Senior managers who want an overarching view of progress will see it the clearest. Because they won’t be able to get an overarching view of progress. Let’s go back to the onboarding example. IT is using Jira, HR is using a HR information system (HRIS), facilities is using Slack, and legal is using email or contract management software. If the onboarding tasks are managed across separate platforms, there’s no shared visibility and central oversight is impossible.
It’s not just managers who’ll see it. The end users see it too. In a digitally transformed workplace, employees expect seamless end-to-end service experiences so that there are no barriers to their productivity. But if they have to bounce between systems, their experiences are inconsistent and disjointed. What might have been tolerated when everything was manual now feels outdated and frustrating.
How Jira Service Management erases the gaps and brings teams together
There are two main ways that Jira Service Management brings disparate teams together:
- With a single unified service portal/help centre that displays all available services as a catalogue
- By automating cross-functional processes and workflows.
Let’s take these in turn.
A single place to find and ask for help
Whether an employee needs to order a new laptop, request a statement from the finance team, or notify HR about a new starter, Jira Service Management lets you get help from a single place: the help centre.

A default help centre is automatically set up for your JSM site. It displays the customer portals for all the service projects on your site, along with other curated help resources (such as knowledge base articles and links to external resources).
As the portals link to the IT project, the HR project, the legal project etc., the JSM help centre lets users imagine that all services are coming from the same place. In reality, each service project sitting behind the help centre has its own request types, workflows, and service-level agreements.
What the shared portal experience does is erase the silos from the employee’s perspective. Request forms have a unified design, navigation is consistent, and status updates follow the same pattern. Knowledge base articles from multiple departments appear in one place. You can see the status of all your requests in one view. Alternatively you may only see one request even though, behind the scenes, several teams are working on it via multiple work items.
Basically, the employee has a simple, clear experience whatever service they’re seeking.
JSM automation
While the help centre bridges the gaps between different services for employees, JSM automation bridges the gaps between the teams delivering those services.
JSM’s automation engine is a low-code/no-code feature that ensures work and information flow seamlessly between IT, HR, legal, finance, and facilities without manual coordination.

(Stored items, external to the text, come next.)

According to DFT-r2SCAN, HfNbTi2Si4 [Pmmm, no. 47] (at 5 GPa) has a DOS within ~0.2 eV of E_F of 0.493 states/eV per atom.
According to rVV10, CsCl-type LiHg [Pm-3m] (+1.5% uniaxial strain along [110]) has a DOS within ~0.2 eV of E_F of 0.329 states/eV per atom, an average v_F of 11.37 10⁵ m/s, a total energy per atom referenced to zero strain of 0.313 meV/atom and a stress along the uniaxial loading direction (positive for tension) of 0.261 GPa.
First-principles data

* bare hexagonal La2O3(0001), reaction Hf(NMe2)4 → Hf(NMe2)3* + NMe2* (dissociative adsorption), 1.20 nm² cell: HSE06-D3(BJ)//r2SCAN+rVV10 (remark: not checked against measurements) adsorption energy prior to reaction, negative for binding -3.09 eV, product energy referenced to the separated reactants -2.13 eV, energy of reaction from isolated reactants to product, at the best site identified -2.39 eV
* otherwise H-covered Si(001)-(2×1) with SB steps (nonrebonded), reaction SiH3CH3(g) → SiH2CH3* + H* (dissociative adsorption) at two neighbouring atoms of a step's edge (bare Si and bare Si), 4.73 nm² cell: HSE06-D3(BJ)//r2SCAN+rVV10 (remark: not checked against measurements) adsorption energy prior to reaction, negative for binding -0.45 eV, product energy referenced to the separated reactants -2.56 eV
* α-phase Al2O3(0001) surface after hydroxylation, with an areal density of bridging OH of 15.3 nm⁻², reaction O-H* + SiMe3(OEt) → O-SiMe3* + EtOH (first ligand exchange), 1.37 nm² cell: HSE06-D3(BJ)//r2SCAN+rVV10 (remark: not checked against measurements) adsorption energy prior to reaction, negative for binding -0.91 eV, E(separated products) − E(separated reactants) 1.46 eV, energy of reaction from isolated reactants to isolated products, at the best site identified -0.18 eV, E(adsorbed products) − E(separated reactants), before desorption 0.70 eV, product desorption energy 0.75 eV
* fluorinated monoclinic ZrO2(-111), with 18.0 F per nm², etch step HBr(g) → Br (on 1 Zr) + H (on 1 O) (HBr splitting its H-Br bond, starting over Zr and O), 1.33 nm² cell: rev-vdW-DF2//r2SCAN+rVV10 (remark: not checked against measurements; the surface is metastable, as it has a lower form) pre-reaction adsorption energy (negative = favorable) -0.29 eV
* hydroxylated monoclinic HfO2(001), with 7.6 bridging OH per nm², reaction O-Hf(C5H5)(NMe2)2* + H2O → O-Hf(C5H5)(NMe2)(OH)* + HNMe2 (co-reactant's ligand exchange; following O-H* + HfCp(NMe2)3 → O-Hf(C5H5)(NMe2)2* + HNMe2; the grafted Hf is bonded to two O and one OH of the surface), 1.06 nm² cell: rev-vdW-DF2//r2SCAN+rVV10 (remark: not checked against measurements) adsorption energy prior to reaction, negative for binding -0.82 eV, E(separated products) − E(separated reactants) -0.52 eV, energy of reaction from isolated reactants to isolated products, at the best site identified -1.30 eV, E(adsorbed products) − E(separated reactants), before desorption -1.14 eV, product desorption energy 0.62 eV
* α-cristobalite SiO2(101) with 4.9 single silanols per nm², reaction O-Hf(NEtMe)3* + NH3 → O-Hf(NH2)(NEtMe)2* + HNEtMe (co-reactant's ligand exchange; following O-H* + Hf(NEtMe)4 → O-Hf(NEtMe)3* + HNEtMe; the grafted Hf is bonded to one O and one OH of the surface), 1.63 nm² cell: HSE06-D3(BJ)//r2SCAN+rVV10 (remark: not checked against measurements) adsorption energy prior to reaction, negative for binding -0.76 eV, energy of reaction from isolated reactants to isolated products, at the best site identified -0.09 eV
* clean Si(001)-(2×1) surface with a nearby As atom in the nearest equivalent top site without a bond to the reaction site, reaction GeH4(g) → GeH3* + H* (dissociative adsorption) at the two atoms of one dimer (bare Si and bare Si), 2.36 nm² cell: RPBE//r2SCAN+rVV10 (remark: not checked against measurements) adsorption energy prior to reaction, negative for binding -0.01 eV, product energy referenced to the separated reactants -1.85 eV
* (0001)-oriented β-Si3N4 covered by NH2 and NH species at respective areal densities of 6.0 and 6.0 per nm², etch step (*N)2TiF2 + HF(g) → (*N)TiF3 + *NH (HF breaking the Ti-N back bond; once the site has reacted with 1 HF; Ti in place of the reacting Si atom; the site also has a dative bond to *NH2), 1.50 nm² cell: rev-vdW-DF2//r2SCAN+rVV10 (remark: not checked against measurements; a lower adsorbed state, with the proton already passed, may exist) pre-reaction adsorption energy (negative = favorable) -0.66 eV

Calculated properties

[PBEsol+DMFT at 600 K, paramagnetic] MgMnCl4 (P2/c), double counting: following, kelvin: 600: DMFT long-time local moment along one axis in the paramagnetic state, maximum over sites = 4.9 μ_B, largest instantaneous local magnetic moment along one axis from DMFT = 4.88 μ_B
[r²SCAN+U] Co2CrAsO6 (R3): volumetric mass density = 5.83 g/cm^3
[r²SCAN+U] MnFe₂O₄ (Pmn2₁): magnetic moment per atom = 0.0 μB per atom [measured: MnFe2O4 (spinel, Fd-3m): saturation moment per atom = 0.714 μB (0 K)]
[r²SCAN+rVV10] Na₂SrGeSe₄ (I-42m): average volume per atom = 27 Å^3/atom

For example, an action in one service project can automatically create linked work items in another. Let’s go back to the onboarding example. When HR opens a new hire onboarding request, JSM can automatically create:
- an IT task to provision a new laptop
- a finance task for payroll setup
- a facilities task to allocate a desk
- a legal task for NDA preparation.

Automation will pull relevant information from the original request and copy it into each team’s tasks. It can send updates to stakeholders or escalate tasks with reminders if one department is holding up the workflow. And it can also enforce sequencing when one team’s work depends on another, e.g. an IT task for account creation is only triggered after HR confirms the contract is signed.
The clear need for enterprise service management
Digital transformation shines a spotlight on what used to be hidden inefficiencies in the way multiple departments worked together to deliver service. Nowadays, these inefficiencies are becoming highly visible pain points and the need for enterprise service management is ever clearer.
By bringing IT, HR, legal, finance, and facilities into a single platform, Jira Service Management can help deliver the seamless, end-to-end service that customers, employees, and service agents all expect.